As to Change Mgt, what is important is to keep the objective in mind. Basically this comes down to 'Implementing as many changes as needed with minimized impact to the business and acceptable risk (by using a standard approach)'.
This being said, we also need to understand the difference between RFC, a Change, and a ticket in a tool. RFC of course is the REQUEST for a change. For example 'Relocation of employee from site A to site B'. You can see that this request may imply multiple changes, Desktop, User attributes, phone, etc. You can enter this into the tool as 1 change TICKET (or Service Request ticket) with multiple work orders (changes) attached. You then can decide that you can approve this change as a whole (in this simple example that makes sense) or you can decide to group some changes to a release and track (and authorize the implementation) as a release (group of approved changes).

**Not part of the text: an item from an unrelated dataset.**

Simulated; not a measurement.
{"fragment": "SiH3F", "formula": "SiH3F", "face": "NiSi₂(111)", "about": "Part of a network of reactions for the thermal atomic layer deposition of NiSi2 on itself. The slab was cut from the crystal at rev-vdW-DF2's lattice (a = 5.437 Å), and is 10.9 Å thick, with its lowest 50% of atoms held and Si outermost. In rev-vdW-DF2 it had the lowest surface energy of 18 endings of 9 low-index faces that aren't polar, each in its smallest cell, at chemical potentials midway between those of the film's equilibria with its two neighbouring solids. In rev-vdW-DF2's tests of this slab with Cl, CO and an adatom, a finer k-mesh than the energies' moved an energy of adsorption by up to 0.02 eV (2.5%), a wider cell (where the site was the same) by 0.009 eV (1.1%), and more held layers by 0.01 eV (1.2%), where the percentages are of those energies' mean size.", "method": "Plane-wave PAW DFT. rev-vdW-DF2 made the structures and vibrations, from starts that learned potentials proposed, and r²SCAN+rVV10, optB88-vdW and RPBE are single points on those structures. optB88-vdW is close kin to rev-vdW-DF2, so their agreement shows little, and RPBE has no dispersion, so it binds large fragments too weakly. A star marks what is adsorbed. Each fragment is alone in its cell on a clean face, where a film that grows is crowded and rough. Energies are electronic, with no zero-point energy unless they say so. The slab is Ni36Si72, with its lowest 54 atoms held, in a cell of 1.15 nm² by 30 Å, with a dipole correction. Its k-mesh is 2×2 shifted for structures and 3×3 shifted for energies, which are extrapolated from a Gaussian smearing of 0.2 eV. Each energy had a search for lower electronic states. rev-vdW-DF2's also tested for a magnet, and the other methods have spin only where it found one. Free molecules and solids were relaxed in rev-vdW-DF2 too, in cells and meshes of their own, and each method has one cutoff for them and the slab. Atoms count as bonded within 1.22 times the sum of their covalent radii plus 0.1 Å, and hollows of different stacking aren't told apart.", "search": "The learned potential PET-MAD relaxed 40 starts, which were made by bringing the free molecule down onto the face, so a form that lies behind a barrier isn't among them. It then tried 16 changes to the lowest. Another learned potential relaxed 96 more starts. DFT relaxed 5 of the proposed structures.", "known_errors": ["Against 9 binding energies of H, O and small molecules on Ru, Rh and Ir, derived from measurements, the mean absolute error was 0.33 eV (29% of the mean size) in rev-vdW-DF2, 0.49 (43%) in r²SCAN+rVV10, 0.33 (29%) in optB88-vdW and 0.29 (25%) in RPBE. In rev-vdW-DF2, all of them were too strong. RPBE's error is mostly that of NH₃ and two alkanes, which it binds too weakly or not at all. In rev-vdW-DF2, 7 differences between them of over 0.2 eV (0.61 on average) were 25% off, and 100% had the right sign. So rev-vdW-DF2 missed our pass mark (0.2 eV and 25%, with differences under 50% off and 85% right in sign). Trends between faces are barely tested. No measured case had a halogen, a precursor or a large ligand, or was on Mo or a compound.", "A random 75 early fragments were searched again, about three times as hard and from another seed. In rev-vdW-DF2 that found a state over 0.1 eV lower (3% of a mean formation energy) in 6 of them, by at most 0.8 eV. The larger ones among them had had about 50 to 65 starts on PET-MAD, where later ones have 112."], "adsorption_energy_eV": {"reaction": "SiH3F(g) → SiH3F*", "rev-vdW-DF2": -0.25, "r²SCAN+rVV10": -0.25, "optB88-vdW": -0.29, "RPBE": 0.1, "range": "0.39 eV, 175% of their mean size (0.04 eV without RPBE)", "signs": "differ"}, "formation_energy_eV": {"reaction": "HF(g) + SiH4(g) → SiH3F* + H2(g)", "rev-vdW-DF2": -1.35, "r²SCAN+rVV10": -1.41, "optB88-vdW": -1.46, "RPBE": -0.88, "range": "0.58 eV, 45% of their mean size (0.11 eV without RPBE)", "signs": "agree"}, "desorption": {"about": "Whole, by detailed balance with an ideal gas, assuming that every collision sticks with no barrier, on 15 sites a nm². It may react sooner. The adsorbate's atoms vibrate harmonically on a rigid slab, with imaginary modes and those under 50 cm⁻¹ raised to that, which understates the entropy of what is loosely bound.", "°C": [200, 300, 400], "rev-vdW-DF2_zero_point_change_on_adsorbing_eV": 0.02, "free_energy_of_adsorption_at_10_Pa_eV": {"rev-vdW-DF2": [0.81, 1.02, 1.22], "r²SCAN+rVV10": [0.8, 1.01, 1.21], "optB88-vdW": [0.76, 0.97, 1.17]}, "log10_rate_constant_per_s": {"rev-vdW-DF2": [12.7, 12.9, 13.1], "r²SCAN+rVV10": [12.6, 12.9, 13.1], "optB88-vdW": [12.2, 12.5, 12.8], "range": [0.5, 0.4, 0.3]}, "unbound_at_this_structure_or_too_weakly_bound_for_a_rate_in": ["RPBE"]}, "in_rev-vdW-DF2": {"bonded": "no bond to the slab", "bonds_to_the_slab_Å": "none, and the nearest contact is 3.34 Å", "own_bonds_Å": {"F1–Si2": 1.61, "Si2–H3": 1.49, "Si2–H4": 1.49, "Si2–H5": 1.49}, "bader_charge_e": -0.04, "bader_charges_e": {"F1": -0.85, "Si2": 2.81, "H3": -0.67, "H4": -0.67, "H5": -0.67}, "work_function_eV": {"clean": 4.74, "with_it": 5.11}, "largest_move_of_a_slab_atom_Å": 0.01, "wavenumbers_cm-1": "23 25 55 95 96 113 714 716 833 908 910 925 2157 2163 2164", "poses_and_their_eV_above_it_on_the_structures_mesh": [["no bond to the slab", 0.0], ["no bond to the slab", 0.02]], "structure_Å": "F1 0.00 0.00 4.80; Si2 0.01 0.01 3.19; H3 0.01 -1.41 2.72; H4 -1.22 0.72 2.73; H5 1.23 0.72 2.73"}, "run_times": ["a search for a fragment's poses with the learned potential PET-MAD (113 atoms): 407 s on 16 vCPUs (Intel Xeon).", "relaxations with a learned potential, and not DFT (113 atoms): 10 s on one shared H100.", "rev-vdW-DF2 relaxation of a slab, 6 runs (108 to 113 atoms): 33 to 282 s each on 16 vCPUs (AMD EPYC, Intel Xeon).", "rev-vdW-DF2 single point on a slab, with a search for lower electronic states, 3 runs (108 to 113 atoms): 26 to 335 s each on 16 vCPUs (AMD EPYC).", "r²SCAN+rVV10 single point on a slab, with a search for lower electronic states, 2 runs (108 to 113 atoms): 154 to 411 s each on 16 vCPUs (AMD EPYC, Intel Xeon).", "optB88-vdW single point on a slab, with a search for lower electronic states, 2 runs (108 to 113 atoms): 47 to 89 s each on 16 vCPUs (AMD EPYC, Intel Xeon).", "RPBE single point on a slab, with a search for lower electronic states, 2 runs (108 to 113 atoms): 34 to 155 s each on 16 vCPUs (AMD EPYC, Intel Xeon).", "rev-vdW-DF2 force constants of an adsorbate by finite differences in the DFT code (113 atoms): 1,623 s on 16 vCPUs (Intel Xeon)."]}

In the end, the decision HOW you implement the WHAT (ITIL) we need to do is organization specific. By the way, bare in mind that how you want to measure your process (Key Performance Indicators) also determine how you track things in your tools. For example 1 change that includes 100 different servers to be updated versus 100 changes each for a server update. In case 15 updates go wrong, what will the KPI metric show in the first example versus the second one. (0 succesful out of 1 change = 0% versus 85 succesful out of 100 = 85%).
Let me know if this helped or want to discuss more.